Turkey’s decision to set up a new sovereign wealth fund adds to mounting concerns about a weakening of the checks and balances that constrain government policymaking, according to senior asset managers. The fund, established in August 2016, now owns many key public assets, which it plans to use to grow and stabilise the Turkish economy. Those assets, including a 100% stake in Ziraat Bank, and a 51.1% stake in Halkbank, may now be used as collateral for Turkey’s major infrastructure projects.

According to Oliver Weeks, chief economist at Emso Asset, establishing an SWF made no sense for a country running fiscal and current account deficits. “It is unclear what the role of this fund is,” he said. “It makes their stance on fiscal policy a lot less clear, and how state-owned enterprises will be managed going forward.”

The fund has an initial target of $200bn. It will maintain the legal status of the banks and be governed under the Santiago Principles which are the accepted principles and practices of members of the International Forum of Sovereign Wealth Funds.

Following the constitutional referendum that will increase Turkey’s president Recep Tayyip Erdogan’s executive powers by 2019, some see this as part of a worrying trend.

Tim Ash, EM strategist at BlueBay Asset Management, said he was “not very enthusiastic” about the fund. “It doesn’t change the ownership [of the entities] but will we see cannibalisation of management? It probably weakens them.”

POLITICAL TOOL?

Following the government’s victory in the recent constitutional referendum, some analysts argue that Erdogan will turn his attention to addressing Turkey’s deteriorating economy. But to others, the extension of Erdogan’s powers will weaken checks and balances and allow him to tighten his grip on Turkey’s institutions, and the SWF is evidence of this.

“The cynical explanation is that the fund will not be subject to the usual audits by the court of accounts,” said one EM economist. “They have said they plan to have a role in stabilising the FX, bond and equity markets, which is worrying.”

Many in the market were concerned the fund would be used predominantly as a political tool, rather than one that promoted growth.

Viktor Szabo, senior investment manager at Aberdeen Asset Management agreed. “It is a surprising beast, given that SWFs are created to invest assets from commodities for example,” he said. “Will there be transparency? No, given the way Turkey operates nowadays I don’t think that will be the case. It seems to be a fund with multiple objectives and murky funding.”

While the fund’s stated aim is to invest in infrastructure projects — funding for which is much needed — investors are sceptical of the structure. “Probably better to call it a sovereign leverage fund, than a sovereign wealth fund,” said Carmen Altenkirch, sovereign analyst at Axa Investment Managers in London.

“We will watch very carefully just how much debt this new fund accumulates and how economically viable the projects are it chooses to invest in. The risk is that projects are chosen for political rather than economic reasons.”

The EBRD is supportive, however. “We have lots of positive experience working with sovereign wealth funds,” says EBRD managing director for Turkey, Jean-Patrick Marquet. “With the newly established Turkish Asset Fund, we also see scope for constructive co-operation in several areas.”

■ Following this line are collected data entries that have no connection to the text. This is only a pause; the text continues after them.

These calculated values have been blurred a little, so none is exact.

The approximate r2SCAN (Ansatz, on VASP's structure, k points: 4) result for the segregation energy relative to the bulk of Al for Si in plane 5 (site 1, with 1 Ge and 3 Si as neighbours) at a contact of amorphous Ti0.33(Si,Ge)0.67 on Si0.5Ge0.5, sample 4 is -0.04 eV.
Evaluating the grain boundary segregation energy per defect for a Σ = 7 (123) tungsten grain boundary with one oxygen solute atom on its most spacious substitutional site with approximate LDA (VASP, on a learned potential's structure) gives -3.35 eV.
If approximate r2SCAN+rVV10 with HSE06 band edges is used for CaSe(100) (Fm-3m) on a PbSe(100) (Fm-3m) substrate, the resulting band offset CBM(CaSe) − CBM(PbSe) is 1.25 eV.
The predicted metastable (+1/0) donor level below the conduction band for N on O's site next to interstitial H in cubic Y2O3 (Ia-3), using approximate HSE06, is 4.39 eV.
Approximate r2SCAN predicts the energy on the Ga site in the fifth atomic layer of GaN relative to the main interface site for Al- or Ga-site Be at the Al0.25Ga0.75N-on-GaN(0001) interface (impurity sheet density 2.85×10¹⁴ cm⁻²) to be 0.01 eV.
For a system consisting of an O monovacancy adjacent to a Sn atom occupying a Hf lattice site in monoclinic HfO2, the approximate HSE06 binding energy (energy cost of separating the pair) for neutral defects is about 1.8 eV.
Approximate HSE06 + SOC puts the band offset VBM(In0.875Al0.125As) − VBM(Al0.625Ga0.375Sb) for the In0.875Al0.125As–Al0.625Ga0.375Sb heterointerface, (001) orientation, at the in-plane lattice constant of GaSb at about -0.4 eV.
With exchange and correlation described by approximate r2SCAN, the (+1/0) donor level above the valence band for a Mg atom occupying a Ga lattice site adjacent to a Hf atom occupying a Ga lattice site in β-Ga2O3 is 0.01 eV.
Applied to the GaN–a-Si0.6Ge0.4O2 interface (remark: a learned potential made the glass), approximate r2SCAN with hybrid band edges gives the hole tunneling barrier as about 2.6 eV.
At the approximate r2SCAN with HSE06 band edges level, the n-SBH for PtTe2 on GaN(10-10) (remark: this method failed its lab check) is about 1.42 eV.
In the approximate HSE06 description of an Al monovacancy adjacent to a N atom occupying an O lattice site in rhombohedral LaAlO3 (R-3c, No. 167), the binding energy (energy cost of separating the pair) for neutral defects is about 4.64 eV.
The entry for a S atom occupying a C lattice site adjacent to a S atom occupying a C lattice site in 4H-SiC (P63mc, No. 186) (remark: S_C–S_C(+4) may not be converged) records the approximate HSE06 binding energy (energy cost of separating the pair) for S_C•• + S_C•• ⇌ (S_C–S_C)•••• as -1.69 eV.
For the Ru (10-11) grain boundary with S at interstitial site 2, approximate r2SCAN (VASP, on a learned potential's structure, cutoff ev: 450, mesh ang: 32, semicore: True) gives the grain boundary segregation energy per defect as about -1.35 eV.
For Al on Si's site next to interstitial H in alpha-quartz SiO2 (P3221) (remark: Al_Si–H_i(-2) is lower with its parts further apart), the binding energy (energy cost of separating the pair) for n-type limit, EF = Ec at the approximate HSE06 level of theory is about -1.03 eV.
The approximate r2SCAN data give the lowest calculated energy vs. the NN pair (charge 0, separation 3.69 Å) for B on Si's site next to F on O's site in Si2N2O (Cmc21) as 2.07 eV.
Result for the Ru (11-23) grain boundary with O at interstitial site 2, approximate r2SCAN level, grain boundary segregation energy per defect: -2.3 eV.
For a system consisting of N at an interstitial site adjacent to a substitutional C atom in c-Si, the approximate r2SCAN binding energy (energy cost of separating the pair) for C_Si× + N_i× ⇌ (C_Si–N_i)× is 0.41 eV.
The approximate HSE06 + SOC prediction for the band offset VBM(In0.3125Al0.625Ga0.0625P) − VBM(In0.5Ga0.5As0.25P0.75) of In0.3125Al0.625Ga0.0625P/In0.5Ga0.5As0.25P0.75 on GaAs(110) is -0.32 eV.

A DCM banker at a European investment bank said the fund fitted into the broader trend of SWF and development bank creation. “They are being expanded across the EM world. It is what Saudi is doing, and what Poland is doing with the PFR development bank.”

But Aberdeen’s Szabo disagreed. “It is a totally different story,” he said. “I don’t know why they aren’t using a traditional development bank model in that case.”